Elizabeth writes:

Ha Fusi village church is a simple building with no decoration, and just wooden benches to sit on.  It is one of eight outstations (daughter churches) of St Agnes, the large parish church on the edge of town where we live.  At the school farewell, the  churchwarden who is on our school management board asked when we would be visiting the church to say Goodbye.

Yesterday, David and I left home in glorious sunshine to catch the minibus and walk across the fields to the village;  it is nearly an hour’s walk from the main road to the village church.  When we arrived, we perched ourselves comfortably on one of the benches.  Not for long!  Two chairs were carried to the front of the church and to them we were escorted.  I could feel more royalty treatment coming on.

The service started as per prayer book with a few prayers, a hymn and a couple of bible readings.  It then seemed to become more of a farewell to us than a service.  Interspersed with prayers and hymns, different people would stand up and say how wonderful we were.  It all became rather embarrassing;  some embarrassment was saved when it started to rain and hail, eventually so heavily that the service came to a halt as the noise on the tin roof was deafening.  Fortunately, we had come prepared with a gift to the church (a bible for the lectern and some candles), and we were then presented with gifts from them.  I had been measured a while ago for my second seshoeshoe of the week….

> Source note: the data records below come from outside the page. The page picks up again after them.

Relaxed structures: amorphous Ti25Ge13Al5Te57 oxide

A learned potential made each cell by melting and quenching, and DFT then relaxed it at 0 K.

A cell of the glass, with its volume free (Al2Ge4O65Te19Ti8), relaxed in r2SCAN+rVV10:
98
Lattice="11.1067 0 0 0 11.1067 0 0 0 11.1067" pbc="T T T"
O 3.849 0.077 0.122
Ge 9.962 5.026 0.186
O 8.38 7.763 0.224
O 1.403 2.263 0.303
O 1.803 4.757 0.286
O 4.551 8.604 0.306
O 8.231 4.9 0.459
Al 0.864 0.667 0.79
Ti 8.486 0.888 0.946
O 5.583 5.646 0.875
O 6.338 0.833 1.004
O 10.668 6.462 0.991
O 10.272 0.901 1.052
Te 1.305 7.202 1.267
O 8.368 10.24 1.372
O 10.59 3.812 1.571
Te 4.455 9.87 1.714
Ti 7.875 8.608 1.821
Ti 1.356 3.986 1.914
Te 6.9 4.858 1.93
O 8.27 2.411 2.082
O 1.795 0.344 2.321
O 2.713 2.832 2.412
O 0.51 8.517 2.369
O 6.144 9.032 2.437
O 3.023 8.818 2.511
O 1.675 5.853 2.585
O 7.35 6.551 2.69
O 9.042 8.251 3.182
Te 9.527 3.054 3.327
O 9.018 4.881 3.328
O 5.093 4.785 3.406
Ti 1.262 9.815 3.494
O 0.639 3.923 3.789
Te 2.368 1.589 3.86
Ge 8.877 6.619 3.876
O 10.936 10.808 3.895
O 8.094 10.911 4.06
O 4.27 1.944 4.3
O 10.69 6.691 4.541
Te 6.321 10.567 4.526
O 2.734 10.817 4.52
O 7.902 2.974 4.654
Ti 1.345 5.341 4.698
Te 4.234 7.607 4.658
Te 4.694 3.814 4.905
O 2.879 4.178 4.895
O 2.605 6.729 4.928
Al 9.586 10.765 5.006
O 1.148 8.92 5.249
O 6.42 8.871 5.267
O 8.173 6.762 5.465
Ge 10.734 8.071 5.693
O 5.18 6.491 5.899
Ge 7.869 1.917 6.033
O 9.586 9.325 5.96
O 6.552 0.684 6.058
O 9.407 1.058 6.145
O 3.751 8.803 6.05
O 0.776 5.059 6.424
O 0.955 0.239 6.531
Ti 2.446 10.099 6.472
Ti 6.785 7.189 6.599
Te 0.628 2.051 6.863
O 2.496 2.502 6.966
O 10.615 7.277 7.263
O 3.695 0.075 7.352
O 9.484 4.293 7.413
O 7.242 2.765 7.46
O 7.14 5.672 7.678
Te 4.177 1.84 7.829
Ti 10.742 5.563 7.834
Te 2.612 6.586 7.948
O 6.474 8.452 7.854
O 1.751 9.293 8.048
O 3.876 5.2 8.18
Te 7.872 4.21 8.587
O 0.411 1.821 8.71
O 1.195 5.759 8.923
Te 7.495 11.057 9.042
Te 0.291 10.079 9.104
O 5.632 1.042 9.329
O 3.356 2.052 9.485
O 3.232 7.414 9.513
Te 5.039 8.726 9.45
O 5.914 4.099 9.586
O 9.633 6.027 9.598
Te 8.961 7.923 9.573
O 9.088 10.03 9.557
O 5.781 6.954 9.745
O 10.879 8.352 9.835
Te 1.396 3.419 9.921
O 10.632 3.877 10.074
O 8.187 1.257 10.211
Te 4.702 5.402 10.19
O 6.613 9.76 10.176
O 1.142 10.482 10.719
Te 4.945 1.599 11.103

A cell of the glass, with its volume free (Al2Ge4O67Te19Ti9), relaxed in r2SCAN+rVV10:
101
Lattice="11.4572 0 0 0 11.4572 0 0 0 11.4572" pbc="T T T"
O 2.46 2.978 0.316
O 4.453 9.954 0.38
O 7.771 3.641 0.478
O 10.578 9.806 0.595
Ge 6.932 2.18 0.705
O 9.022 7.606 0.686
Te 9.887 4.777 0.762
Te 1.976 6.655 0.874
O 0.239 7.459 1.249
Te 2.827 9.904 1.209
O 2.886 0.548 1.325
O 5.264 2.524 1.29
Te 1.453 1.744 1.367
Ti 3.935 3.696 1.482
O 0.007 4.361 1.684
O 3.158 7.85 1.694
O 7.629 9.711 1.824
O 10.589 0.501 2
O 7.489 1.041 2.009
Te 6.286 10.981 2.098
O 4.535 5.197 2.339
O 6.722 6.858 2.255
Ti 8.117 7.904 2.359
O 1.813 5.887 2.675
O 2.643 3.12 2.871
O 0.32 9.538 2.951
O 3.335 10.018 3.068
Ti 1.01 4.443 3.42
O 9.495 7.134 3.368
Te 10.28 10.782 3.417
Ti 5.19 6.517 3.463
O 11.377 2.843 3.772
O 5.327 8.391 3.841
O 6.432 10.922 3.982
Te 0.652 8.061 4.093
O 3.124 0.813 4.29
O 7.81 8.511 4.421
O 0.141 0.138 4.453
O 4.909 3.008 4.502
Te 9.549 4.448 4.526
O 11.36 5.387 4.524
Ti 3.171 2.506 4.743
O 7.737 3.315 4.74
O 6.172 5.629 4.708
O 3.688 6.657 4.684
O 9.194 0.81 4.805
Ti 2.97 10.502 4.789
O 2.294 4.34 5.005
Ti 6.15 9.312 5.079
Ti 11.079 1.827 5.242
Ge 6.187 3.951 5.197
Ge 9.137 7.585 5.168
O 1.84 9.025 5.172
O 10.706 8.472 5.321
Te 7.471 0.924 5.637
O 8.958 5.861 5.71
O 1.394 2.096 5.773
O 4.475 10.163 5.854
O 10.081 3.346 5.955
Te 2.739 5.862 6.052
O 7.391 10.54 6.291
O 2.348 11.163 6.65
O 3.636 2.2 6.746
O 6.135 8.266 6.765
O 4.123 5.017 6.94
O 6.17 3.661 6.967
O 8.889 8.085 6.973
O 11.072 0.865 7.069
O 8.253 1.508 7.254
Te 1.994 1.384 7.536
Ti 3.864 10.333 7.718
Al 4.505 3.419 7.849
Te 7.317 5.367 7.913
Te 7.477 8.801 7.949
Te 9.625 0.221 8.031
O 3.205 8.788 8.233
O 0.129 3.931 8.556
O 3.159 0.273 8.835
O 2.868 3.502 8.788
O 2.058 6.111 8.787
O 5.435 10.809 8.754
O 8.675 4.498 8.932
O 5.245 2.233 8.98
O 7.361 7.074 8.981
O 5.912 4.891 9.164
O 9.716 1.708 9.26
Ge 10.037 3.427 9.274
Al 2.872 7.581 9.433
O 10.562 10.774 9.583
Te 1.631 4.514 9.712
Te 4.902 0.744 10.025
O 4.464 7.13 10.069
Te 5.598 5.894 10.828
O 1.83 8.001 10.773
O 6.741 0.942 10.874
O 10.673 5.901 10.851
O 10.354 3.363 11.02
O 0.605 0.817 11.232
O 4.226 4.694 11.222
Te 10.607 7.988 11.179
Te 10.281 0.104 11.362

A cell of the glass, with its volume free (Al2Ge5O67Te19Ti8), relaxed in r2SCAN+rVV10:
101
Lattice="11.4435 0 0 0 11.4435 0 0 0 11.4435" pbc="T T T"
O 2.8 1.984 0.202
O 7.838 6.392 0.209
O 9.355 10.382 0.354
Te 7.992 4.499 0.548
O 9.852 4.633 0.577
Te 4.058 6.285 0.63
Ti 0.393 10.102 0.555
Ti 11.058 6.149 0.73
Te 5.162 9.496 0.672
O 10.875 8.155 0.77
Ge 8.98 0.568 0.895
O 4.049 11.071 1.018
O 7.276 0.807 1.341
O 1.039 5.484 1.414
O 4.964 2.295 1.457
O 4.001 8.307 1.56
O 1.464 11.392 1.709
O 5.472 5.422 1.752
Te 3.148 0.994 1.896
O 10.145 0.849 2.164
O 7.928 4.98 2.529
O 10.132 6.549 2.472
Te 9.876 8.482 2.506
O 6.235 9.675 2.552
O 11.393 9.712 2.554
Te 10.711 2.814 2.728
Te 6.53 1.741 2.878
Te 6.52 5.977 3.286
O 5.09 0.642 3.408
O 3.407 6.276 3.467
Ti 0.521 11.322 3.53
Te 1.887 4.954 3.6
O 0.525 1.811 3.689
O 9.108 2.637 3.764
O 11.204 4.396 3.896
O 7.545 0.374 3.96
O 0.991 6.549 4.076
Te 2.853 7.999 4.159
Te 6.287 10.305 4.289
O 2.033 10.996 4.32
O 5.879 4.609 4.358
O 10.312 8.078 4.413
Ti 10.417 6.206 4.471
O 4.713 8.331 4.638
O 7.904 9.299 4.588
O 8.479 6.311 4.813
O 10.839 10.9 5.002
O 2.414 4.54 5.406
O 7.007 2.58 5.525
Te 8.748 2.028 5.595
Ti 8.178 7.888 5.727
O 2.816 1.75 5.761
O 2.782 7.601 5.992
O 9.374 3.685 6.191
Ti 5.904 4.235 6.272
O 10.785 5.866 6.254
Te 3.045 11.403 6.26
O 6.558 7.783 6.407
O 0.422 2.894 6.537
Ti 4.678 7.448 6.504
O 4.798 5.691 6.6
Ti 2.183 3.258 6.68
Te 11.017 10.536 6.842
O 0.367 8.88 7.002
O 4.916 3.025 7.095
Ge 10.899 4.295 7.058
O 9.243 8.427 7.15
O 1.312 11.39 7.153
O 7.255 4.84 7.338
O 3.929 0.403 7.882
O 1.11 4.856 7.974
O 4.378 8.155 8.161
O 8.155 2.26 8.298
Te 10.509 7.604 8.334
Al 4.301 2.047 8.398
O 2.688 2.836 8.467
Ge 8.307 4.039 8.458
O 10.032 4.312 8.598
O 10.776 1.326 8.679
O 8.983 6.738 9.183
O 8.479 11.106 9.195
Ge 9.112 1.24 9.364
Te 2.948 8.627 9.377
O 10.406 9.101 9.499
Te 0.946 1.338 9.748
Te 1.507 4.749 9.823
O 5.114 2.07 9.928
Te 7.155 6.938 9.881
O 7.578 4.506 9.982
O 2.893 6.937 10.203
Al 8.91 9.746 10.186
O 0.484 3.1 10.346
O 0.146 5.953 10.323
O 7.525 8.713 10.362
O 4.218 9.589 10.357
O 0.03 0.288 11.005
O 9.074 1.796 11.042
O 4.331 4.547 10.999
O 1.636 9.4 11.128
O 5.418 7.23 11.17
Ge 4.417 2.827 11.299

A cell of the glass, with its volume free (Al2Ge4O65Te19Ti8), relaxed in r2SCAN+rVV10:
98
Lattice="11.1355 0 0 0 11.1355 0 0 0 11.1355" pbc="T T T"
Te 9.648 1.447 0.322
O 3.286 7.331 0.276
Ti 6.829 10.968 0.303
O 7.785 1.724 0.363
O 11.068 8.091 0.374
Ti 5.094 8.09 0.541
O 0.745 10.809 0.51
O 1.252 5.45 0.604
O 7.721 6.31 0.658
Te 1.537 9.125 0.859
Te 8.64 4.583 0.999
O 8.435 10.322 1.159
Te 3.1 5.73 1.305
O 4.026 9.485 1.259
O 5.181 6.324 1.522
Te 2.528 1.935 1.59
O 4.313 2.482 1.59
O 9.931 2.712 1.671
O 5.844 0.191 1.919
O 10.077 5.487 1.883
O 6.298 8.439 1.963
O 2.814 0.228 2.415
Ti 6.77 6.708 2.367
Ti 9.183 9.384 2.52
O 7.664 4.756 2.626
O 2.65 6.672 2.822
O 8.712 7.628 2.84
O 11.047 9.637 2.776
Te 4.502 10.422 2.878
O 1.97 2.87 3.106
Te 5.673 2.603 3.156
O 4.717 4.19 3.548
Te 9.736 5.956 3.754
O 0.146 6.957 3.778
O 8.809 10.416 3.934
Te 11.118 2.483 4.029
O 4.583 1.267 4.094
O 6.457 6.482 4.138
O 10.885 4.327 4.177
Al 1.801 6.894 4.417
O 2.102 8.708 4.403
Ge 0.616 9.601 4.398
O 6.353 10.742 4.759
O 9.28 2.184 4.877
O 0.943 0.11 4.962
O 6.314 2.596 5.151
O 2.44 5.408 5.167
Te 3.734 4.099 5.341
O 4.653 8.058 5.344
O 10.438 9.073 5.503
Ti 8.006 10.195 5.545
O 7.368 8.542 5.576
O 0.823 2.511 5.739
Ti 5.662 0.798 5.873
O 8.006 4.565 5.946
Te 6.18 6.974 5.886
Ti 8.055 2.648 6.006
O 4.975 5.317 6.04
O 1.142 7.233 6.369
O 7.434 0.818 6.569
Ge 1.128 0.872 6.578
O 9.531 6.765 6.739
Te 3.689 8.946 6.798
O 4.746 10.52 6.831
O 2.796 1.397 7.032
Te 10.81 8.117 7.129
Ti 8.906 5.107 7.39
O 8.835 9.864 7.356
O 3.47 3.889 7.53
O 1.27 10.376 7.517
O 8.925 3.06 7.68
O 5.312 1.945 7.821
O 10.781 4.624 7.795
O 11.049 1.336 7.856
O 4.59 7.885 8.022
Te 1.756 5.274 8.178
Ge 10.633 2.949 8.436
Te 3.252 2.291 8.64
O 7.704 5.527 8.683
Te 7.465 9.555 8.653
Te 5.13 5.583 8.887
O 1.405 3.461 8.962
Te 6.513 2.243 9.322
O 0.856 6.59 9.263
Te 0.749 10.684 9.436
O 8.471 8.225 9.515
O 3.324 5.481 9.556
O 2.024 0.899 9.657
O 7.955 11.034 9.702
O 5.565 3.877 9.898
O 1.949 9.265 10.044
O 10.077 2.793 10.12
Al 7.95 6.641 10.059
O 5.917 6.811 10.12
O 5.568 1.061 10.394
O 9.667 5.819 10.41
O 6.096 9.464 10.714
Ge 0.097 6.439 10.879

A cell of the glass, with its volume free (Ge5O66Te19Ti9), relaxed in r2SCAN+rVV10:
99
Lattice="11.3054 0 0 0 11.3054 0 0 0 11.3054" pbc="T T T"
O 5.333 0.15 0.008
O 5.537 4.494 0.343
O 7.397 2.566 0.406
O 10.034 5.146 0.471
O 8.372 8.474 0.626
Ti 6.752 0.828 0.815
O 5.418 8.934 1.149
O 3.215 0.643 1.744
O 7.88 5.019 1.922
Ti 7.14 9.137 1.879
O 7.586 10.871 1.951
O 3.545 3.297 2.337
O 5.812 1.421 2.412
Ti 9.694 4.985 2.501
O 1.11 2.168 2.617
O 0.036 5.975 2.62
O 2.792 9.322 2.57
Te 1.84 4.004 2.704
Te 6.38 4.265 2.825
O 2.503 6.782 2.857
Te 0.58 7.754 2.884
Ge 4.164 1.687 2.979
O 10.142 3.325 2.984
Ge 2.423 11.003 3.013
Te 10.783 1.322 3.173
O 0.655 10.977 3.183
Te 3.927 7.889 3.473
O 7.251 8.531 3.501
O 5.783 5.857 3.569
O 10.104 8.226 3.675
O 3.262 0.683 4.228
O 9.264 5.524 4.191
O 4.927 2.735 4.434
O 7.456 3.693 4.407
O 1.978 4.104 4.535
O 0.993 7.851 4.76
O 10.959 1.544 5.026
O 3.501 9.044 4.983
Te 6.499 1.932 5.117
O 3.856 6.55 5.158
Te 7.178 9.485 5.43
O 8.895 11.047 5.449
Ti 9.198 4.327 5.544
Te 10.578 8.779 5.481
O 6.044 7.873 5.721
Te 5.574 6.052 5.834
O 8.642 8.328 5.936
O 5.368 0.431 5.998
O 11.033 4.288 5.982
Te 1.158 3.113 6.26
O 8.801 2.565 6.411
Ti 9.734 0.829 6.556
Te 2.898 8.267 6.638
O 6.332 2.899 6.733
O 2.047 10.037 6.707
O 8.546 5.404 6.834
O 10.67 7.464 6.877
O 7.077 9.919 7.317
O 10.826 10.824 7.421
O 3.766 2.145 7.493
O 2.113 4.327 7.497
O 4.825 6.333 7.605
Te 4.599 0.468 7.702
O 11.228 2.226 7.676
Ti 8.982 6.976 7.659
O 4.33 8.893 7.652
O 8.585 0.762 8.085
Ti 7.558 2.401 8.087
Ge 1.054 10.477 8.084
O 7.302 7.447 8.17
O 6.218 0.953 8.608
Te 3.605 3.86 8.67
Ti 5.601 7.734 8.704
O 1.843 0.524 8.882
Ti 7.572 10.613 8.952
O 1.249 8.981 9.052
Ge 10.677 2.852 9.234
O 8.96 3.122 9.243
O 6.466 3.511 9.221
O 9.629 6.403 9.306
O 9.067 9.454 9.338
O 0.19 4.378 9.503
O 6.032 9.507 9.61
O 2.714 2.812 9.942
O 3.203 5.423 10.092
O 5.983 6.43 10.106
O 4.108 8.006 10.262
O 11.285 1.778 10.514
Te 11.045 5.968 10.456
Te 1.814 1.114 10.714
O 3.166 10.302 10.662
O 7.878 11.254 10.705
Te 7.266 4.223 10.785
Te 1.651 9.015 10.922
Ge 4.856 9.732 10.957
O 10.929 8.356 11.147
Te 4.465 6.247 11.23
Te 9.517 9.77 11.165
O 0.767 10.679 11.209

A cell of the glass, with its volume free (Al2Ge4O65Te19Ti8), relaxed in r2SCAN+rVV10:
98
Lattice="11.4145 0 0 0 11.4145 0 0 0 11.4145" pbc="T T T"
O 4.95 10.544 0.033
O 4.062 4.427 0.07
Te 0.908 0.761 0.205
O 2.033 2.303 0.204
O 5.712 1.996 0.315
Ge 3.921 2.698 0.29
O 7.762 11.219 0.548
Ge 6.065 0.327 0.714
O 1.248 5.105 0.651
Ge 9.005 7.298 0.736
O 10.927 2.789 0.811
O 8.185 5.778 1.083
O 1.33 8.868 1.136
Te 9.09 2.605 1.247
Ti 1.066 6.861 1.226
O 10.685 7.092 1.165
O 8.116 8.605 1.509
O 10.323 10.135 1.512
Te 5.626 7.973 1.568
O 3.858 7.174 1.832
O 1.229 0.169 1.959
O 3.844 2.401 2.094
O 6.251 3.91 2.101
Te 8.634 10.567 2.174
Al 0.525 9.978 2.255
O 9.329 1.09 2.356
O 5.782 0.159 2.456
O 9.03 3.806 2.69
Ti 7.582 5.123 2.725
O 6.319 6.669 2.789
O 1.626 6.564 3.014
O 3.78 4.754 3.17
Te 4.994 3.261 3.341
O 8.882 6.276 3.708
Te 3.381 6.532 3.698
O 6.406 9.208 3.748
O 0.523 9.303 3.863
Ti 5.349 10.941 4.117
O 9.019 8.917 4.329
O 6.902 4.496 4.488
O 10.836 2.308 4.627
O 4.062 9.572 4.59
Te 10.353 5.641 4.703
Te 1.249 2.762 4.832
Te 7.413 8.083 4.818
O 4.387 0.827 4.865
O 10.243 11.095 4.95
Ti 10.694 9.265 5.13
O 6.854 11.34 5.182
O 1.797 1.083 5.372
O 2.406 5.662 5.363
O 10.655 7.262 5.615
Te 9.607 1.211 5.788
O 3.323 3.141 5.835
O 9.315 4.804 6.002
Te 3.04 9.149 6.13
Te 7.161 4.986 6.32
O 5.028 5.185 6.278
Ti 3.49 1.216 6.504
O 7.351 8.986 6.532
O 0.818 3.501 6.64
Te 3.272 4.818 6.814
O 11.303 9.403 6.898
O 4.311 8.074 6.965
O 3.551 10.725 7.018
Te 6.906 10.803 7.019
O 7.275 3.329 7.1
O 10.831 1.168 7.229
O 8.647 11.366 7.255
O 5 1.687 7.526
O 1.606 7.344 7.732
O 2.287 1.46 7.94
Ge 0.729 2.162 7.876
Te 11.329 7.894 8.075
O 8.437 5.445 8.593
O 6.406 7.019 8.617
Al 4.787 7.833 8.711
Te 9.41 3.807 8.829
O 5.701 9.45 8.94
Te 5.743 2.341 9.173
O 3.976 6.292 9.212
O 0.12 2.484 9.477
O 6.271 0.566 9.556
O 1.862 4.468 9.623
O 0.385 9.01 9.613
Te 4.459 10.701 9.574
O 3.459 8.931 9.712
O 3.985 2.167 9.951
O 8.293 2.929 9.977
Te 7.158 6.101 10.028
O 10.442 4.741 10.217
O 8.574 7.375 10.423
Ti 2.988 5.561 10.485
Ti 1.837 9.023 10.681
Ti 0.53 3.901 10.835
O 2.14 10.916 10.869
O 2.03 7.158 10.998
O 5.822 7.207 11.293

…and David was given a straw hat made by one of the villagers.

Lunch had been prepared for us, so we enjoyed that watched by the cook and a few people from the church.  No-one else ate with us – they can’t afford that extravagance.
By then, the rain had settled in for the day, and we were not dressed for it.  Despite many attempts, no-one could contact the van driver who runs a basic taxi service from the village, so we had to walk.  It was pouring with rain and hail and blowing a cold wind, so that I could not believe it was supposed to be summer in Africa.  Ah well, we got home safely, dried off and looked back another emotional farewell from these lovely people.